The AUVs have been in the spotlight as devices to survey oceanography. The vehicle gets around without any physical connections in deep-sea and accomplish the tasks autonomously. Operation range is restricted by battery capability while amount of data is limited by mass storage device. To overcome these restrictions, underwater docking for battery recharge and communication technology have come to the fore. For safety docking, precise and robust guidance is demanded.
In this dissertation, guidance for unidirectional approach docking of an underactuated underwater vehicle with drift wii be considered and investigated.
Number of actuators of the vehicle are less than degrees of freedom to increase dynamic efficiency and to decrease weight and cost in many cases.
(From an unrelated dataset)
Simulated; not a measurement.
{"formula": "KZrF5", "space_group": "P-1", "property": "electric field gradients and quadrupole couplings", "method": {"name": "r²SCAN", "program": "dft", "known_error": "In our tests on 74 crystals, 83 quadrupole couplings of various elements lay typically 10% from the measured ones, and within 25% four times in five, though small ones can be far off."}, "notes": ["The gradients are for atoms at rest. Vzz is the tensor's principal value of largest size. A coupling is the size of eQVzz/h, for the isotope's tabulated quadrupole moment Q (Stone, IAEA, INDC(NDS)-0833, 2021). A site's number counts its element's sites in the structure's order.", "The remaining notes are on the crystal's structure and ground state.", "The gap of a halide in r²SCAN is typically 25 to 35% too narrow, by our tests."], "caution": "Some of these results are doubtful; see the notes after them.", "values": {"sites": {"K1": {"Vzz_1e21_V_per_m2": 1.52, "asymmetry": 0.95, "Vzz_axis": "at 67° to its shortest bond (to F)", "isotope": "39K", "quadrupole_coupling_size_MHz": 2.22, "highest_NQR_line_MHz": 1.27}, "K2": {"Vzz_1e21_V_per_m2": 1.97, "asymmetry": 0.7, "Vzz_axis": "at 67° to its shortest bond (to F)", "isotope": "39K", "quadrupole_coupling_size_MHz": 2.88, "highest_NQR_line_MHz": 1.55}, "K3": {"Vzz_1e21_V_per_m2": -1.35, "asymmetry": 0.55, "Vzz_axis": "at 25° to its shortest bond (to F)", "isotope": "39K", "quadrupole_coupling_size_MHz": 1.97, "highest_NQR_line_MHz": 1.03}, "Zr1": {"Vzz_1e21_V_per_m2": -14.0, "asymmetry": 0.36, "isotope": "91Zr", "quadrupole_coupling_size_MHz": 59.6, "highest_NQR_line_MHz": 17.4}, "Zr2": {"Vzz_1e21_V_per_m2": -13.1, "asymmetry": 0.3, "isotope": "91Zr", "quadrupole_coupling_size_MHz": 55.6, "highest_NQR_line_MHz": 16.4}, "Zr3": {"Vzz_1e21_V_per_m2": -10.5, "asymmetry": 0.25, "isotope": "91Zr", "quadrupole_coupling_size_MHz": 44.6, "highest_NQR_line_MHz": 13.2}, "F1": {"Vzz_1e21_V_per_m2": 5.35, "asymmetry": 0.4}, "F2": {"Vzz_1e21_V_per_m2": 4.99, "asymmetry": 0.6}, "F3": {"Vzz_1e21_V_per_m2": 5.24, "asymmetry": 0.35}, "F4": {"Vzz_1e21_V_per_m2": 4.7, "asymmetry": 0.46}, "F5": {"Vzz_1e21_V_per_m2": 5.5, "asymmetry": 0.27}, "F6": {"Vzz_1e21_V_per_m2": -4.33, "asymmetry": 0.85}, "F7": {"Vzz_1e21_V_per_m2": 8.88, "asymmetry": 0.09}, "F8": {"Vzz_1e21_V_per_m2": 8.53, "asymmetry": 0.14}, "F9": {"Vzz_1e21_V_per_m2": 5.49, "asymmetry": 0.22}, "F10": {"Vzz_1e21_V_per_m2": 4.97, "asymmetry": 0.55}, "F11": {"Vzz_1e21_V_per_m2": 5.77, "asymmetry": 0.11}, "F12": {"Vzz_1e21_V_per_m2": 5.63, "asymmetry": 0.19}, "F13": {"Vzz_1e21_V_per_m2": -4.49, "asymmetry": 0.67}, "F14": {"Vzz_1e21_V_per_m2": 9.43, "asymmetry": 0.37}, "F15": {"Vzz_1e21_V_per_m2": 6.5, "asymmetry": 0.68}}}, "structure": {"cell": {"a": 7.367, "b": 8.462, "c": 10.668, "alpha": 75.66, "beta": 72.06, "gamma": 66.34}, "sites": [["K", "2i", 0.2145, 0.0057, 0.2711], ["K", "2i", 0.2459, 0.6521, 0.5709], ["K", "2i", 0.2763, 0.314, 0.928], ["Zr", "2i", 0.2177, 0.5273, 0.244], ["Zr", "2i", 0.2418, 0.8342, 0.9313], ["Zr", "2i", 0.2658, 0.1595, 0.5811], ["F", "2i", 0.0779, 0.7367, 0.3609], ["F", "2i", 0.0925, 0.0562, 0.0391], ["F", "2i", 0.1113, 0.3865, 0.699], ["F", "2i", 0.1278, 0.6296, 0.0538], ["F", "2i", 0.1541, 0.3349, 0.2109], ["F", "2i", 0.1653, 0.0033, 0.5301], ["F", "2i", 0.1672, 0.3705, 0.4379], ["F", "2i", 0.1862, 0.057, 0.7795], ["F", "2i", 0.1895, 0.7494, 0.7944], ["F", "2i", 0.3218, 0.74, 0.1241], ["F", "2i", 0.4369, 0.5037, 0.3267], ["F", "2i", 0.4673, 0.923, 0.9036], ["F", "2i", 0.4803, 0.2245, 0.61], ["F", "2i", 0.4905, 0.3885, 0.1113], ["F", "2i", 0.4872, 0.0959, 0.396]], "relaxed_in": "r²SCAN", "starting_structure": "a measured one from the Crystallography Open Database"}, "ground_state": {"method": "r²SCAN", "program": "dft", "energy_above_hull_meV_per_atom": 0, "magnetic_order": "none"}, "notes_on_the_results": {"notes": ["Where the asymmetry is near 1, Vzz's sign and axis say little."]}, "run_times": {"this_property": ["r²SCAN single point with electric field gradients (42 atoms, 80 k-points): 32 s on 16 vCPUs (AMD EPYC)."]}}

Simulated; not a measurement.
{"formula": "Sr2SiO4", "space_group": "Pnma", "property": "orbital make-up of the electronic states", "method": {"name": "r²SCAN, with Löwdin's projections of the states", "program": "our DFT code", "known_error": "In our tests on 61 crystals, our DFT code and VASP agreed within 0.05 eV on a centre and 1 point on a share nine times in ten, but another choice of orbitals often changes a share by 10 to 60% of itself, and typically moves a centre by 0.1 eV, or by 0.3 for an early metal's d and 0.7 for a metal's p."}, "notes": ["Our DFT code projects the states on free atoms' orbitals, made orthogonal by Löwdin's method, and our own script averages over energy, so counts and shares are approximate.", "A shell's centre is the mean energy of the middle 80% of its filled states, over all its element's atoms, and its marks are the means around their 10% and 90% points. Its count includes its share of the bonds, so a formally empty shell has one too.", "What a shell has below the lowest energy that is counted, as in the 2s bands of N, O and F, is left out, so its count can be short.", "Energies are from the valence-band top, and states are counted down to −12 eV. A shell may have gaps between its marks, so its centre is a mean and needn't be a level. Weight in a distant band can pull a mark far out, and the centre too.", "The shares of the highest filled and the lowest empty state are means over any states that are degenerate with them. Those within 0.3 eV can differ, since a flatter band nearby can outweigh that state.", "The empty d shell of Sr is projected on for the shares, and not for the counts.", "The d shell of Sr is wide enough to take in part of the neighbours' states, so its weight in the filled states can be too high.", "The remaining notes are on the crystal's structure and ground state.", "A real form can lie above another if it is made at high pressure or temperature. DFT can also misrank two forms, as r²SCAN puts rutile above anatase, and hcp Co above bcc.", "The gap in r²SCAN is typically 20 to 30% too narrow, by our tests."], "caution": "Some of these results are doubtful; see the notes after them.", "values": {"filled_shells": {"Si 3p": {"electrons_per_atom": 0.9, "centre_eV": -3.44, "lower_mark_eV": -3.8, "upper_mark_eV": -2.3}, "O 2p": {"electrons_per_atom": 5.3, "centre_eV": -1.89, "lower_mark_eV": -4.1, "upper_mark_eV": -0.4}}, "shares_within_0.3_eV_of_the_valence_band_top_percent": {"O 2p": 96, "Sr 4d": 3, "the rest": 1}, "shares_within_0.3_eV_of_the_conduction_band_bottom_percent": {"Sr 4d": 16, "O 2p": 3, "Si 3p": 1, "the rest": 80}, "shares_of_the_highest_filled_state_percent": {"O 2p": 98, "Sr 4d": 1, "the rest": 1}, "shares_of_the_lowest_empty_state_percent": {"Sr 4d": 14, "O 2p": 1, "Si 3p": 1, "the rest": 84}}, "structure": {"cell": {"a": 7.076, "b": 5.601, "c": 9.82}, "sites": [["Sr", "4c", 0.0038, 0.25, 0.1965], ["Sr", "4c", 0.3449, 0.25, 0.9253], ["Si", "4c", 0.2788, 0.25, 0.5795], ["O", "4c", 0.0072, 0.25, 0.9259], ["O", "4c", 0.1844, 0.25, 0.426], ["O", "8d", 0.1982, 0.012, 0.6549]], "relaxed_in": "r²SCAN", "starting_structure": "a calculated one from the Materials Project"}, "ground_state": {"method": "r²SCAN", "program": "our DFT code", "energy_above_hull_meV_per_atom": 6, "magnetic_order": "none"}, "notes_on_the_results": {"notes": ["The rest of the states lies in shells that aren't named, such as most elements' outer s, or in no orbital, as between the atoms. At the conduction-band bottom it is so large that the named shells are a poor description. Most metals' empty p shells aren't projected on, so their neighbours' counts and shares take in part of that weight.", "The remaining notes are on the crystal's structure and ground state.", "The crystal lies 6 meV per atom above another structure of this formula, one from the Materials Project in space group P2_1/c."]}, "run_times": {"this_property": ["Our DFT code, r²SCAN single point with density of states, 2 runs (28 atoms, 60 k-points, 480-point k-mesh for the density of states): 35 to 59 s each on 16 vCPUs.", "Of these, the runs added for the analysis of the shells used 9.3 vCPU-minutes.", "Of these, the runs added for the analysis of the band edges used 16 vCPU-minutes."]}}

Configuration of a slender body with two rudders and two elevators in the buttock including one propeller thruster is most typical. In this case, drift angle exists when there are ocean currents and the vehicle’s heading and course become different.
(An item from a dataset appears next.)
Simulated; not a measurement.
{"formula": "YbGa2", "space_group": "P6_3/mmc", "property": "shifts of the vibrations at Γ with pressure", "method": {"name": "harmonic modes at Γ, from force constants by perturbation theory in r²SCAN, in cells with 2% less and more volume, with the shape and atoms relaxed", "program": "Our DFT code, with our own scripts for the modes and their slopes", "known_error": "In our only test on a metal, Sb, the slope was nearly twice the measured one, while in 14 insulators without moments, half of 62 measured slopes, all under 10 cm⁻¹ per GPa, were met within 0.4."}, "notes": ["A Grüneisen parameter is −d ln ν/d ln V, and a slope is that times the frequency over the bulk modulus, both at zero pressure and 0 K.", "In our tests, two codes' Grüneisen parameters differed by up to 0.15 for lines above 170 cm⁻¹, and mostly by up to 0.4 for those from 90 to 150, and none under 90 was compared. For a line near 90 cm⁻¹ that pressure softens fast, they were −5.9 and −4.4.", "In our tests on 20 non-magnetic metals in r²SCAN, 1.5 times the k-points along each axis changed the highest line's Grüneisen parameter by 3% or less in 18, and by 10 and 14% in the other two.", "The k-points can move a metal's low modes far: in our tests a denser mesh raised one by half in one metal, and made a large imaginary one real in another.", "The values leave out spin–orbit coupling.", "The remaining notes are on the crystal's structure and ground state.", "r²SCAN binds trivalent Yb too weakly, by about 0.6 eV for each Yb atom beyond its usual error, and divalent YbCl₂ by 0.4, in our tests against measurement. It also puts Yb's filled 4f levels too high, which narrows the gap of a compound of divalent Yb or closes it."], "caution": "Some of these results are doubtful; see the notes after them.", "values": {"highest_mode_slope_cm-1_per_GPa": 4.3, "highest_mode_gruneisen_parameter": 1.26, "least_gruneisen_parameter_of_modes_from_50_cm-1": 0.8, "modes": [{"frequency_cm-1": 91, "symmetry": "E2g", "allowed_in": "Raman", "gruneisen_parameter": 1.8, "slope_cm-1_per_GPa": 2.6, "kinetic_energy_and_motion": "Yb 96%"}, {"frequency_cm-1": 114, "symmetry": "B2u", "allowed_in": "neither Raman nor infrared", "gruneisen_parameter": 2.5, "slope_cm-1_per_GPa": 4.5, "kinetic_energy_and_motion": "Ga 100%"}, {"frequency_cm-1": 115, "symmetry": "B1g", "allowed_in": "neither Raman nor infrared", "gruneisen_parameter": 1.7, "slope_cm-1_per_GPa": 3.1, "kinetic_energy_and_motion": "Yb 100%"}, {"frequency_cm-1": 115, "symmetry": "A2u", "allowed_in": "infrared", "gruneisen_parameter": 1.9, "slope_cm-1_per_GPa": 3.4, "kinetic_energy_and_motion": "Ga 55%, Yb 45%"}, {"frequency_cm-1": 116, "symmetry": "E2u", "allowed_in": "neither Raman nor infrared", "gruneisen_parameter": 1.4, "slope_cm-1_per_GPa": 2.7, "kinetic_energy_and_motion": "Ga 100%"}, {"frequency_cm-1": 134, "symmetry": "B1g", "allowed_in": "neither Raman nor infrared", "gruneisen_parameter": 0.8, "slope_cm-1_per_GPa": 1.7, "kinetic_energy_and_motion": "Ga 100%"}, {"frequency_cm-1": 137, "symmetry": "E1u", "allowed_in": "infrared", "gruneisen_parameter": 1.6, "slope_cm-1_per_GPa": 3.6, "kinetic_energy_and_motion": "Ga 55%, Yb 45%"}, {"frequency_cm-1": 138, "symmetry": "A1g", "allowed_in": "Raman", "gruneisen_parameter": 0.9, "slope_cm-1_per_GPa": 2.1, "kinetic_energy_and_motion": "Ga 100%"}, {"frequency_cm-1": 210, "symmetry": "E2g", "allowed_in": "Raman", "gruneisen_parameter": 1.29, "slope_cm-1_per_GPa": 4.3, "kinetic_energy_and_motion": "Ga 96%"}, {"frequency_cm-1": 213, "symmetry": "E1g", "allowed_in": "Raman", "gruneisen_parameter": 1.26, "slope_cm-1_per_GPa": 4.3, "kinetic_energy_and_motion": "Ga 100%"}], "bulk_modulus_GPa": 62, "percent_change_of_axes_for_1_percent_of_volume": {"a": 0.24, "c": 0.53}}, "structure": {"cell": {"a": 4.41, "c": 7.156}, "sites": [["Yb", "2b", 0, 0, 0.25], ["Ga", "4f", "1/3", "2/3", 0.0401]], "relaxed_in": "r²SCAN", "starting_structure": "a measured one from the Crystallography Open Database"}, "ground_state": {"method": "r²SCAN", "program": "our DFT code", "energy_above_hull_meV_per_atom": 0, "magnetic_order": "none"}, "notes_on_the_results": {"notes": ["If it's really a metal, free electrons largely hide the infrared lines.", "A separate calculation of its harmonic spectrum, by frozen waves, found no imaginary mode at its own wavevectors.", "The remaining notes are on the crystal's structure and ground state.", "Only estimates put some other structures of this formula higher, so one may still be lower. They rest partly on a stored DFT result in VASP's r²SCAN, shifted by a fit to the scale of our DFT code's r²SCAN, and partly on a structure that a learned potential relaxed, and DFT didn't.", "Spin–orbit coupling takes the ground state's density of states at the Fermi level from 0.29 to 1.92 per eV per atom. So large a change may come from a sharp peak, and is then unreliable."]}, "run_times": {"this_property": ["Our DFT code, r²SCAN relaxation in a fixed cell, 5 runs (6 atoms, 847 k-points): from 4 s to 8 s (both of those: 2 steps) on 16 vCPUs, summing to 26 s.", "Our DFT code, r²SCAN relaxation in a fixed cell, 2 runs (6 atoms, 847 k-points, 2 steps): 14 to 30 s each on 4 vCPUs (Intel Xeon).", "Our DFT code, r²SCAN DFPT Γ-point phonons with their ground state, 3 runs (6 atoms, 847 k-points): 3.9 to 4.4 min each on 16 vCPUs (Intel Xeon), summing to 12 min.", "Together these used 3.4 vCPU-hours."]}}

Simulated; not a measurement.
{"formula": "Rb3NdAc2O6", "space_group": "C2/m", "property": "orbital make-up of the electronic states", "method": {"name": "r²SCAN, with Löwdin's projections of the states", "program": "our DFT code", "known_error": "In our tests on 61 crystals, our DFT code and VASP agreed within 0.05 eV on a centre and 1 point on a share nine times in ten, but another choice of orbitals often changes a share by 10 to 60% of itself, and typically moves a centre by 0.1 eV, or by 0.3 for an early metal's d and 0.7 for a metal's p."}, "notes": ["Our DFT code projects the states on free atoms' orbitals, made orthogonal by Löwdin's method, and our own script averages over energy, so counts and shares are approximate.", "A shell's centre is the mean energy of the middle 80% of its filled states, over all its element's atoms, and its marks are the means around their 10% and 90% points. Its count includes its share of the bonds, so a formally empty shell has one too.", "What a shell has below the lowest energy that is counted, as in the 2s bands of N, O and F, is left out, so its count can be short.", "Energies are from the valence-band top, and states are counted down to −12 eV, or −17 for Rb 4p. A shell may have gaps between its marks, so its centre is a mean and needn't be a level. Weight in a distant band can pull a mark far out, and the centre too.", "The shares of the highest filled and the lowest empty state are means over any states that are degenerate with them. Those within 0.3 eV can differ, since a flatter band nearby can outweigh that state.", "The d shells of Nd and Ac are wide enough to take in part of the neighbours' states, so their weight in the filled states can be too high.", "The f shell of Ac is empty in the free atom, so its count is mixed in from other states, and its weight in the filled states depends much on the projection.", "These states are calculated without spin–orbit coupling, which would split Rb 4p.", "The remaining notes are on the crystal's structure and ground state.", "Nd is calculated as trivalent, with its 4f electrons held in the core, so their moment and levels are left out. Its PAW file is pslibrary's, regenerated with an added f projector that was set by agreement with VASP.", "The gap in r²SCAN is usually too narrow, but the 4f levels that are left out, above all Pr's and Tb's, can really lie inside a wide gap, and make the real one narrower still."], "caution": "Some of these results are doubtful; see the notes after them.", "values": {"filled_shells": {"Rb 4p": {"electrons_per_atom": 5.9, "centre_eV": -10.18, "lower_mark_eV": -10.6, "upper_mark_eV": -10.0}, "Nd 5d": {"electrons_per_atom": 1.3, "centre_eV": -1.45, "lower_mark_eV": -2.9, "upper_mark_eV": -0.5}, "Ac 6d": {"electrons_per_atom": 1.2, "centre_eV": -1.45, "lower_mark_eV": -4.1, "upper_mark_eV": -0.6}, "Ac 5f": {"electrons_per_atom": 0.5, "centre_eV": -0.93, "lower_mark_eV": -6.1, "upper_mark_eV": -0.3}, "O 2p": {"electrons_per_atom": 5.0, "centre_eV": -0.97, "lower_mark_eV": -1.8, "upper_mark_eV": -0.2}}, "shares_within_0.3_eV_of_the_valence_band_top_percent": {"O 2p": 88, "Ac 5f": 2, "Ac 6d": 2, "Nd 5d": 1, "the rest": 8}, "shares_within_0.3_eV_of_the_conduction_band_bottom_percent": {"Ac 6d": 35, "Nd 5d": 15, "O 2p": 6, "Ac 5f": 1, "the rest": 44}, "shares_of_the_highest_filled_state_percent": {"O 2p": 89, "Ac 6d": 1, "the rest": 10}, "shares_of_the_lowest_empty_state_percent": {"O 2p": 5, "Ac 6d": 4, "the rest": 90}}, "structure": {"cell": {"a": 6.577, "b": 11.394, "c": 6.931, "beta": 108.41}, "sites": [["Rb", "2a", 0, 0, 0], ["Rb", "4g", 0, 0.3366, 0], ["Nd", "2d", 0, 0.5, 0.5], ["Ac", "4h", 0, 0.1668, 0.5], ["O", "4i", 0.2403, 0, 0.6851], ["O", "8j", 0.2223, 0.3394, 0.6853]], "relaxed_in": "r²SCAN", "starting_structure": "a calculated one from the Alexandria database"}, "ground_state": {"method": "r²SCAN", "program": "our DFT code", "energy_above_hull_meV_per_atom": 4, "magnetic_order_without_4f_moments": "none"}, "notes_on_the_results": {"notes": ["The highest energy at which Rb 4p holds most of the states is −9.87 eV, and the next band begins 7.55 eV above that.", "The rest of the states lies in shells that aren't named, such as most elements' outer s, or in no orbital, as between the atoms. At the conduction-band bottom it is so large that the named shells are a poor description. Most metals' empty p shells aren't projected on, so their neighbours' counts and shares take in part of that weight."]}, "run_times": {"this_property": ["Our DFT code, r²SCAN single point with density of states (12 atoms, 100 k-points, 900-point k-mesh for the density of states): 38 s on 16 vCPUs (Intel Xeon)."]}}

Unidirectional docking is analogous with landing of airplanes having constraints with respect to position, attitude and motion. But, if there is drift, control inputs to satisfying the constraint attitude and motion are in conflict with each other. Guidance laws considering this conflict and satisfying all contraints are proposed.
First, mathematical modeling of the underactuated AUV and ocean currents are introduced. Dynamic characteristics of the vehicle are shown.
Second, modeling of a docking station that permits only unidirectional approach is also introduced. By referring actual well-made docking stations, a funnel-shape entry section is modeled by using a sector. And constraints are also specified with respect to position, attitude and motion. This sector-form model of the docking station becomes a regi...